According to the storyboarding and scripting lesson plan below, how many days is the lesson expected to take?

Page excerpt
+ + + +

2nd Grade Storyboarding/Scripting Introduction

2nd Grade Storyboarding/Scripting Introduction



  • Time frame: Approximately 30-45 minutes a day for 18 days
  • Format: Face-to-face
  • Author: Rachel Teasley

This is a lesson plan intended to be an introduction for 2nd graders to learn about incorporating story elements into script, storyboard, and short film. The purpose is for students to demonstrate their understanding of characters, setting, plot, conflict, and resolution. This lesson will take awhile for students to complete, but this is intended for students to have an understanding of playwriting and how comprehension fits into the arts of film. 

Background for Teachers


  • To teach this lesson, you will need an understanding of storyboarding, script writing, camera angles, and how to cite sources for videos. These will be important for you to know because you will be teaching them to your students in order for them to create their own scripts and storyboards. Below, I will include links to videos that will be helpful for you. I will also include these videos within the lesson plan to show to your class, as well as include the citation for these resources on the bottom of this lesson plan in the citation group.
  • You will need knowledge about key people/concepts/vocabulary/formulas before teaching this lesson, including what a storyboard is, as well as tools in iMovie, such as tools for editing videos, deleting or adding audio, adding in subtitles and transitions, and how to include a citation list at the end. These will be important concepts for you students as well when they begin the filmmaking process, however with this specific lesson, you will be the only person who needs to know these tools in iMovie.
  • Additional academic vocabulary students should know: playwriting, script, character, plot, conflict, resolution.
  • The following video resources can help you teach this topic...citations are included on the bottom of this lesson.

+ + + +

Information given

Simulation summary

Mo4Nb3W4, (100)-oriented film, with a thickness of about 14 Å, orientation given in the ordered crystal's own axes by r2SCAN → density of states N(E) averaged over approximately E_F ± 0.2 eV 0.544 states/eV per atom
tetragonal PdTa5W4 (P4/mmm) by PBEsol (remark: without LO-TO splitting) → highest Γ-point phonon frequency 196 1/cm
Sc2CoNiGa10 (P4/mmm), neutral C interstitial, 28-atom cell by LDA → density of states N(E) averaged over approximately E_F ± 0.4 eV 0.349 states/eV per atom
ScNiAl4 (P21/m), (110) surface, 3.8 Å film by r2SCAN → average nearest-neighbour interatomic distance 2.405 Å, distance between the top and bottom atomic planes of the slab 2.742 Å, shortest interatomic contact 2.309 Å
rhombohedral Ni3Ti4 (R-3), Hf-for-Ti substitution (HfTi) (site 1 of 3), 1-in-16 replacement by r2SCAN+rVV10 → energy of substitution 0.69 eV
tetragonal AgLa3Mg2(101) surface (P4/mmm), 11.0 Å thick film by SG4 → γ_surf 1.00 J/m2
monoclinic S8Sn2TiV (P2/m) by HSE06+D3(BJ) → magnetic moment 0.08 Bohr magnetons per atom
monoclinic As8P3SbTa6 (Cm), distant pair by PBEsol (remark: doubtful: the reference from which the result counts may be unsound) → binding energy E_b of the defect pair (negative for attraction) -0.012 eV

+ + + +

Exercise result
The lesson is expected to take 18 days, at approximately 30-45 minutes a day.